The September 2014 opening of the sleek and modern Anvil Centre brought with it more than just an impressive conference centre. Tucked away among its four floors and 18,000 square feet of multi-faceted space is the New Westminster Museum and Archives, the Canadian Lacrosse Hall of Fame… and, notably, the New Media Gallery.
The gallery is run by the seasoned team of Sarah Joyce and Gordon Duggan. Each has decades of experience in the international art world. Since opening its doors three years ago, the gallery has welcomed almost 50,000 visitors to experience the innovative work of 80 artists in 13 popular exhibitions, each eight weeks long.
Sarah and Gordon work in partnership to build and curate exhibitions of international contemporary art, and set the gallery’s direction and vision on behalf of the City of New Westminster. As experts in the area of new media art, they were first consulted by the City’s Art Gallery Task Force during the gallery’s formative stages. Later, they were hired as the gallery’s founding directors and curators.

EXERCISE BRIEF:
Please list the three venues that the passage on the New Media Gallery places within the four floors of the Anvil Centre.

SUPPLIED MATERIAL:
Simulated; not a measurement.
{"formula": "LiTa3O8", "space_group": "C2/c", "property": "relaxed structure and formation energy", "method": {"name": "r²SCAN", "program": "dft", "known_error": "On oxides and halides in our tests, it missed measured formation enthalpies by 0.07 eV per atom and volumes by 1% on average. Its competing phases and elements may have used one too. Put on one zero, their energies agreed within 0.13 meV per atom in nine of ten, but about one magnetic run in fifty ended in another state."}, "notes": ["A learned potential took the relaxation's first steps, and DFT finished it. No distortion of lower symmetry was looked for, except any that an order of spins or orbitals brings, so the crystal may be unstable against one.", "The values with spin–orbit coupling rest on a further run, with no atom moved. All the others leave it out.", "The hull is built from a list of measured and predicted phases of these elements, in the same method. Most of those were relaxed by a learned potential and then loosely by DFT, which in a few left the potential's cell as it was.", "In our tests the cohesive energies of 22 transition metals missed by 0.4 eV per atom on average, and a compound carries its elements' errors in proportion.", "A label such as Ta1 counts that element's sites, in the structure's order.", "The formation energy is relative to bcc Li, bcc Ta and O₂ molecules.", "In a wide-gap oxide of Ti, V, Nb, Ta, Mo or W, the gap in r²SCAN is typically 0 to 15% below the measured edge of absorption, by our tests."], "structure": {"cell": {"a": 9.429, "b": 11.565, "c": 5.045, "beta": 90.95}, "sites": [["Li", "4e", 0, 0.1571, 0.25], ["Ta", "4e", 0, 0.6692, 0.25], ["Ta", "8f", 0.2406, 0.0868, 0.7463], ["O", "8f", 0.1167, 0.197, 0.6048], ["O", "8f", 0.1166, 0.3219, 0.0754], ["O", "8f", 0.1325, 0.4365, 0.5817], ["O", "8f", 0.1461, 0.0491, 0.0639]], "relaxed_in": "r²SCAN", "before_relaxation": {"source": "a calculated one from the Materials Project", "space_group": "C2/c", "cell": {"a": 9.43, "b": 11.575, "c": 5.047, "beta": 90.91}, "sites": [["Li", "4e", 0, 0.156, 0.25], ["Ta", "4e", 0, 0.6698, 0.25], ["Ta", "8f", 0.2406, 0.0867, 0.7462], ["O", "8f", 0.1163, 0.1968, 0.6033], ["O", "8f", 0.1167, 0.3215, 0.0755], ["O", "8f", 0.1329, 0.4366, 0.5819], ["O", "8f", 0.1455, 0.0493, 0.0648]]}}, "values": {"formation_energy_eV_per_atom": -3.04, "energy_above_hull_meV_per_atom": 0, "cohesive_energy_eV_per_atom": 7.05, "band_gap_eV": 3.93, "gap_is_direct": false, "least_direct_gap_eV": 4.02, "density_g_per_cm3": 8.18, "volume_Å3_per_atom": 11.46, "magnetic_order": "none", "formation_energy_with_spin_orbit_eV_per_atom": -3.036, "band_gap_with_spin_orbit_eV": 3.9, "least_direct_gap_with_spin_orbit_eV": 3.99, "dimensions_of_bonding": 3, "is_polar": false, "nearest_neighbours_Å": {"Ta–O": 1.86, "Li–O": 2.09}, "neighbours": {"Li": "6 O (2 at 2.09, 2 at 2.14 and 2 at 2.38 Å) [LiO₆ octahedron, uneven bonds, angles 73 to 107°]", "Ta1 and Ta2": "6 O at 1.86 to 2.27 Å [TaO₆ octahedron, uneven bonds, angles 76 to 104°]", "O1 and O2": "2 Ta at 1.86 to 2.04 Å and 1 Li at 2.14 to 2.38 Å", "O3": "3 Ta (1 at 1.95, 1 at 2.08 and 1 at 2.27 Å)", "O4": "2 Ta at 1.90 and 2.02 Å and 1 Li at 2.09 Å"}, "shortest_distances_of_other_pairs_Å": {"Ta–Ta": 3.22, "Li–Ta": 3.22}, "lowest_mixture_of_other_formulas": [{"formula": "Ta2O5", "space_group": "C2/c", "share_of_atoms": 0.583, "formation_energy_eV_per_atom": -3.09, "structure_is_by_analogy": true}, {"formula": "LiTaO3", "space_group": "R3c", "share_of_atoms": 0.417, "formation_energy_eV_per_atom": -2.946, "structure_is_from": "the Materials Project"}], "energy_above_that_mixture_meV_per_atom": -10}, "measured": ["Measured: volume 11.41 Å³/atom (diffraction)."], "notes_on_the_results": {"notes": ["Through its 6 O, Li shares edges with 2 Ta, and corners with 8 Ta. Through its 6 O, Ta1 shares edges with 2 Li, and corners with 8 Ta (Ta–O–Ta 130 to 138°). Through its 6 O, Ta2 shares edges with 2 Ta, and corners with 4 Li and 4 Ta (Ta–O–Ta 130 to 138°).", "Another structure of this formula, in space group Pmmn, lies 22 meV per atom above the crystal.", "The relaxed crystal is itself among the listed phases, one from the Materials Project, and the Materials Project or the COD lists a sample in its space group.", "No moments survive from a start with parallel spins.", "The band gap is indirect, from Γ to a point near k = (0.08, 0, −0.29). The least direct gap lies at a point near k = (0.01, 0, −0.18). Here k is in the reciprocal axes of the conventional cell."]}, "run_times": {"relaxation_and_ground_state": ["r²SCAN single point, 3 runs (24 atoms): from 6 s (24 k-points) to 1.7 min (144 k-points) on 4 vCPUs, summing to 2.2 min.", "r²SCAN relaxation (24 atoms, 36 k-points, 6 steps): 16 s on 4 vCPUs (Intel Xeon 6975P-C).", "r²SCAN single point with band energies, 2 runs (24 atoms, 36 k-points): 6 s (bands at 30 k-points) and 11 s (bands at 79 k-points) on 16 vCPUs.", "r²SCAN single point with band energies (24 atoms, 36 k-points, bands at 17 k-points): 14 s on 4 vCPUs (Intel Xeon 6975P-C).", "r²SCAN+SOC single point with band energies (24 atoms, 24 k-points, bands at 13 k-points): 17 s on 16 vCPUs (AMD EPYC).", "Together these used 20 vCPU-minutes."]}}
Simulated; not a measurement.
{"formula": "RbCo2ScBr8", "space_group": "C2/m", "property": "magnetic ordering temperature, exchange couplings and magnons", "method": {"name": "r²SCAN+U+rVV10 (U = 2.3 eV on Co) fit to collinear orders' energies, with a classical Monte Carlo", "program": "The DFT code and UppASD 6.0.2", "known_error": "On oxides and fluorides with a U it was mostly too low, and came within a quarter of the measured ordering temperature for 7 of 9 in our first test but only 1 of 11 in a second, where it gave 0.1 to 2 times the measured one, and it was far too high for a ferromagnetic iodide."}, "notes": ["These values belong to the calculated collinear order, which may well not be the real one, and another order would have others.", "The couplings are from the energies of collinear orders, with the relaxed crystal held. 16 runs were made, in cells of up to 24 atoms. The k-meshes have 15 to 30 points.", "The model leaves out anisotropy, which can hold a collinear order against a small gain.", "The Curie–Weiss temperature is much rougher than an ordering temperature, and can have the wrong sign where couplings compete.", "A coupling's neighbours are the number of such pairs that an atom of its first site has, on average.", "With the same couplings, quantum spins S would have mean-field and Curie–Weiss temperatures (S + 1)/S times as large as these classical ones.", "With a U the couplings and magnons may still be too strong. Classical spins order too low, which can hide that in the temperature.", "The remaining notes are on the crystal's structure and ground state.", "In our tests on five chlorides and bromides, the gap in r²SCAN with a U was up to 1.5 eV too narrow.", "r²SCAN+U+rVV10 can choose the wrong magnetic order, or give one to a crystal that really has none."], "caution": "Some of these results are doubtful; see the notes after them.", "values": {"neel_temperature_K": null, "mean_field_temperature_K": null, "curie_weiss_temperature_K": -4.1, "model_keeps_the_order": false, "magnon_bandwidth_meV": null, "mean_spins_with_what_they_induce_μB": {"Co": 3.0}, "chief_couplings": [{"pair": "Co–Co", "distance_Å": 5.0, "neighbours": 1, "spins": "opposed", "J_meV": -0.06}, {"pair": "Co–Co", "distance_Å": 5.93, "neighbours": 2, "spins": "opposed", "J_meV": -0.27}, {"pair": "Co–Co", "distance_Å": 6.56, "neighbours": 4, "spins": "parallel", "J_meV": 0.07}, {"pair": "Co–Co", "distance_Å": 7.45, "neighbours": 2, "spins": "parallel", "J_meV": -0.25}, {"pair": "Co–Co", "distance_Å": 8.71, "neighbours": 1, "spins": "opposed", "J_meV": -0.26}]}, "structure": {"cell": {"a": 10.798, "b": 7.448, "c": 9.55, "beta": 99.3}, "sites": [["Rb", "2a", 0, 0, 0], ["Co", "4i", 0.3891, 0, 0.7104], ["Sc", "2c", 0, 0, 0.5], ["Br", "4i", 0.2411, 0, 0.489], ["Br", "4i", 0.3167, 0, 0.9293], ["Br", "8j", 0.0352, 0.2479, 0.7034]], "relaxed_in": "r²SCAN+U+rVV10 (U = 2.3 eV on Co)", "starting_structure": "a calculated one from the Alexandria database"}, "ground_state": {"method": "r²SCAN+U+rVV10", "program": "dft", "energy_above_hull_meV_per_atom": 79, "magnetic_order": "antiferromagnetic"}, "notes_on_the_results": {"notes": ["They are fitted to E = −Σ J e·e over pairs of unit vectors, so a positive J favours parallel spins. There are 7 couplings, out to 8.7 Å, which take in those of longer bonds. Of the couplings, 2 are too small to tell from none, and taken as none. The fit misses the energies by 0.01 meV per spin, where those energies span 0.89 meV per spin.", "All of one atom's couplings add up to: Co +0.65 meV. In such a sum each counts as positive where it favours this order. In the model, parallel spins lie 0.86 meV per spin above this order, with the structure held.", "Cooled in UppASD, the model ends in a spiral or canted state, 0.17 meV per spin below this order. That gain is 33.8% of the cooled state's energy. In that state the Co–Co pairs at 5.93 Å that are opposed in this order have a mean cosine of −0.42, and the Co–Co pairs at 7.45 Å that are parallel in this order have a mean cosine of −0.65.", "In a classical Monte Carlo (UppASD) the cooled state orders at 1.5 K, against 3.8 K in mean field. Since that state isn't the collinear order that was calculated, neither of its temperatures is given as a value. In one direction its order has next to no stiffness, since its layers or chains are hardly coupled or since couplings cancel, and a lone layer or chain of such spins never quite orders. So the Monte Carlo's figure is only an estimate: the temperature at which the order spreads across the finite sample that was simulated, or across one of its layers. Whether and where the real crystal orders would depend on its anisotropy and on quantum fluctuations, which are left out."]}, "run_times": {"this_property": ["r²SCAN+U+rVV10 single point, 2 runs (12 atoms, 30 k-points, spin-polarised): 10 to 14 s each on 4 vCPUs (AMD EPYC).", "r²SCAN+U+rVV10 single point, 14 runs (24 atoms, spin-polarised): from 8 s to 23 s (both of those: 16 k-points) on 16 vCPUs, summing to 3.6 min.", "UppASD, classical Heisenberg Monte Carlo temperature scan with the model's ground state (2 spins and 10 couplings per cell, supercells of some thousands of spins): 47 s on 16 vCPUs (AMD EPYC).", "Together these used 72 vCPU-minutes."]}}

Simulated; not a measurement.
{"formula": "Ba2Ga3Al", "space_group": "Cm", "property": "relaxed structure and formation energy", "method": {"name": "r²SCAN", "program": "dft", "known_error": "On alloys and other crystals with few anions or none in our tests, it missed measured formation enthalpies by 0.05 eV per atom and volumes by 1.5% on average. Its competing phases and elements may have used any of our builds. Put on one zero, their energies agreed within 0.13 meV per atom in nine of ten, but about one magnetic run in fifty ended in another state."}, "notes": ["A learned potential took the relaxation's first steps, and DFT finished it. No distortion of lower symmetry was looked for, except any that an order of spins or orbitals brings, so the crystal may be unstable against one.", "The hull is built from a list of measured and predicted phases of these elements, in the same method. Most of those were relaxed by a learned potential and then loosely by DFT, which in a few left the potential's cell as it was.", "The states at the Fermi level are averaged over about 0.1 eV.", "A label such as Ba1 counts that element's sites, in the structure's order.", "The formation energy is relative to bcc Ba, α-Ga and fcc Al.", "Our list of phases has no other structure of this formula, so none was compared.", "The relaxed crystal is itself among the listed phases, one from the Materials Project."], "values": {"formation_energy_eV_per_atom": -0.479, "energy_above_hull_meV_per_atom": 39, "cohesive_energy_eV_per_atom": 3.18, "band_gap_eV": 0.0, "states_at_fermi_level_per_eV_per_atom": 0.13, "unenhanced_sommerfeld_coefficient_mJ_per_K2_per_mol_of_atoms": 0.31, "density_g_per_cm3": 5.43, "volume_Å3_per_atom": 26.05, "magnetic_order": "none", "dimensions_of_bonding": 3, "is_polar": true, "nearest_neighbours_Å": {"Ga–Al": 2.75, "Ga–Ga": 2.78, "Ba–Ga": 3.29}, "neighbours": {"Ba1": "9 Ga at 3.29 to 3.73 Å, 3 Al (2 at 3.31 and 1 at 3.48 Å) and 2 Ba at 3.81 Å", "Ba2": "9 Ga at 3.31 to 3.72 Å, 3 Al (1 at 3.42 and 2 at 3.73 Å) and 2 Ba at 3.81 Å", "Ga1": "1 Al at 2.75 Å, 3 Ga at 2.84 Å and 6 Ba at 3.31 to 3.73 Å", "Ga2": "3 Ga (1 at 2.78 and 2 at 2.84 Å), 1 Al at 2.81 Å and 6 Ba at 3.29 to 3.72 Å", "Ga3": "2 Ga at 2.78 and 2.84 Å, 2 Al at 2.83 Å and 6 Ba at 3.31 to 3.72 Å", "Al": "4 Ga (1 at 2.75, 1 at 2.81 and 2 at 2.83 Å) and 6 Ba at 3.31 to 3.73 Å"}, "lowest_mixture_of_other_formulas": [{"formula": "BaGa2", "space_group": "P6/mmm", "share_of_atoms": 0.5, "formation_energy_eV_per_atom": -0.577, "structure_is_from": "the Materials Project"}, {"formula": "BaGaAl", "space_group": "P4/nmm", "share_of_atoms": 0.5, "formation_energy_eV_per_atom": -0.458, "structure_is_from": "Alexandria"}], "energy_above_that_mixture_meV_per_atom": 39}, "structure": {"cell": {"a": 11.266, "b": 4.903, "c": 7.745, "beta": 133.07}, "sites": [["Ba", "2a", 0, 0, 0], ["Ba", "2a", 0.4975, 0, 0.3744], ["Ga", "2a", 0.1706, 0, 0.7666], ["Ga", "2a", 0.6697, 0, 0.9513], ["Ga", "2a", 0.8255, 0, 0.4245], ["Al", "2a", 0.3278, 0, 0.6089]], "relaxed_in": "r²SCAN", "before_relaxation": {"source": "a calculated one from the Materials Project", "space_group": "Cm", "cell": {"a": 11.338, "b": 4.945, "c": 7.858, "beta": 133.46}, "sites": [["Ba", "2a", 0, 0, 0], ["Ba", "2a", 0.4993, 0, 0.3813], ["Ga", "2a", 0.1732, 0, 0.7732], ["Ga", "2a", 0.6719, 0, 0.9539], ["Ga", "2a", 0.8255, 0, 0.4272], ["Al", "2a", 0.3263, 0, 0.6077]]}}, "notes_on_the_results": {"notes": ["No moments survive from a start with parallel spins.", "Its electrons could fill whole bands, but these overlap the next by at least 0.73 eV."]}, "run_times": {"relaxation_and_ground_state": ["r²SCAN single point, 4 runs (6 atoms): from 8 s (60 k-points, spin-polarised) to 47 s (576 k-points) on 4 vCPUs, summing to 79 s.", "r²SCAN relaxation (6 atoms, 256 k-points, 6 steps): 12 s on 16 vCPUs (AMD EPYC).", "r²SCAN single point with band energies (6 atoms, 288 k-points, bands at 368 k-points): 11 s on 16 vCPUs (AMD EPYC).", "Together these used 11 vCPU-minutes."]}}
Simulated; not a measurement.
{"formula": "Bi2InSe4", "space_group": "R-3m", "property": "relaxed structure and formation energy", "method": {"name": "r²SCAN+rVV10", "program": "dft", "known_error": "On layered crystals in our tests, it missed measured formation enthalpies by 0.08 eV per atom and volumes by 1.9% on average. Its competing phases and elements may have used any of our builds. Put on one zero, their energies agreed within 0.13 meV per atom in nine of ten, but about one magnetic run in fifty ended in another state."}, "notes": ["A learned potential took the relaxation's first steps, and DFT finished it. No distortion of lower symmetry was looked for, except any that an order of spins or orbitals brings, so the crystal may be unstable against one.", "The values with spin–orbit coupling rest on a further run, with no atom moved. All the others leave it out. In our tests on four compounds of Pb, formation energies lay 0.12 eV per atom below measured enthalpies on average without the coupling, and 0.03 below with it.", "The hull is built from a list of measured and predicted phases of these elements, in the same method. Most of those were relaxed by a learned potential and then loosely by DFT, which in a few left the potential's cell as it was.", "Without spin–orbit coupling, which lowers free atoms of Tl, Pb, Bi and Po, the cohesive energy is too high.", "The states at the Fermi level are averaged over about 0.1 eV.", "A label such as Se1 counts that element's sites, in the structure's order.", "The formation energy is relative to rhombohedral Bi, fcc In and trigonal Se.", "Our list of phases has no other structure of this formula, so none was compared."], "structure": {"cell": {"a": 4.154, "c": 38.913}, "sites": [["Bi", "6c", 0, 0, 0.4261], ["In", "3a", 0, 0, 0], ["Se", "6c", 0, 0, 0.1322], ["Se", "6c", 0, 0, 0.2917]], "relaxed_in": "r²SCAN+rVV10", "before_relaxation": {"source": "a calculated one from the Alexandria database", "space_group": "R-3m", "cell": {"a": 4.214, "c": 40.253}, "sites": [["Bi", "6c", 0, 0, 0.4239], ["In", "3a", 0, 0, 0], ["Se", "6c", 0, 0, 0.1286], ["Se", "6c", 0, 0, 0.2921]]}}, "values": {"formation_energy_eV_per_atom": -0.441, "energy_above_hull_meV_per_atom": 65, "cohesive_energy_eV_per_atom": 3.09, "band_gap_eV": 0.0, "states_at_fermi_level_per_eV_per_atom": 0.85, "unenhanced_sommerfeld_coefficient_mJ_per_K2_per_mol_of_atoms": 2.0, "density_g_per_cm3": 7.27, "volume_Å3_per_atom": 27.68, "magnetic_order": "none", "formation_energy_with_spin_orbit_eV_per_atom": -0.385, "band_gap_with_spin_orbit_eV": 0.0, "states_at_fermi_level_with_spin_orbit_per_eV_per_atom": 0.83, "dimensions_of_bonding": 2, "is_polar": false, "nearest_neighbours_Å": {"Bi–Se": 2.85, "In–Se": 2.89}, "neighbours": {"Bi": "6 Se (3 at 2.85 and 3 at 3.12 Å) [BiSe₆ octahedron, angles 84 to 94°]", "In": "6 Se at 2.89 Å [InSe₆ octahedron]", "Se1": "3 Bi at 2.85 Å", "Se2": "3 In at 2.89 Å and 3 Bi at 3.12 Å"}, "lowest_mixture_of_other_formulas": [{"formula": "Bi2Se3", "space_group": "R-3m", "share_of_atoms": 0.51, "formation_energy_eV_per_atom": -0.439, "structure_is_from": "the Materials Project"}, {"formula": "BiIn2Se4", "space_group": "P4/nnc", "share_of_atoms": 0.429, "formation_energy_eV_per_atom": -0.594, "structure_is_by_analogy": true}, {"formula": "BiInSe", "space_group": "Pnma", "share_of_atoms": 0.061, "formation_energy_eV_per_atom": -0.452, "structure_is_by_analogy": true}], "energy_above_that_mixture_meV_per_atom": 65}, "notes_on_the_results": {"notes": ["Through its 6 Se, Bi shares edges with 6 Bi and 3 In, and corners with 3 In. Through its 6 Se, In shares edges with 6 Bi and 6 In, and corners with 6 Bi.", "The strongest bonds, judged by their lengths, form layers, and the shortest contact between those is Se–Se at 3.60 Å.", "No lower state came from starting with parallel or opposed spins."]}, "run_times": {"relaxation_and_ground_state": ["The learned potential PET-MAD, first guess at the structure, which DFT may not use (7 atoms): 11 s on 4 vCPUs (Intel Xeon).", "r²SCAN+rVV10 single point, 5 runs (7 atoms): from 7 s (196 k-points, light settings) to 14 s (196 k-points, spin-polarised, light settings) on 4 vCPUs (AMD EPYC), summing to 53 s.", "r²SCAN+rVV10 single point, 3 runs (14 atoms, spin-polarised, light settings): from 5 s (100 k-points) to 11 s (98 k-points) on 16 vCPUs (AMD EPYC), summing to 27 s.", "r²SCAN+rVV10 relaxation, 2 runs (7 atoms): 9 s (432 k-points, 6 steps) and 11 s (196 k-points, 7 steps) on 16 vCPUs (AMD EPYC).", "r²SCAN+rVV10 single point with band energies (7 atoms, 256 k-points, bands at 111 k-points): 7 s on 16 vCPUs (AMD EPYC).", "r²SCAN+rVV10 single point with density of states (7 atoms, 98 k-points, 784-point k-mesh for the density of states): 13 s on 4 vCPUs (AMD EPYC).", "r²SCAN+rVV10+SOC single point with density of states (7 atoms, 98 k-points, 784-point k-mesh for the density of states): 13 s on 16 vCPUs (AMD EPYC).", "Together these used 23 vCPU-minutes."]}}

THE COMPLETED TASK:
- New Westminster Museum and Archives
- Canadian Lacrosse Hall of Fame
- New Media Gallery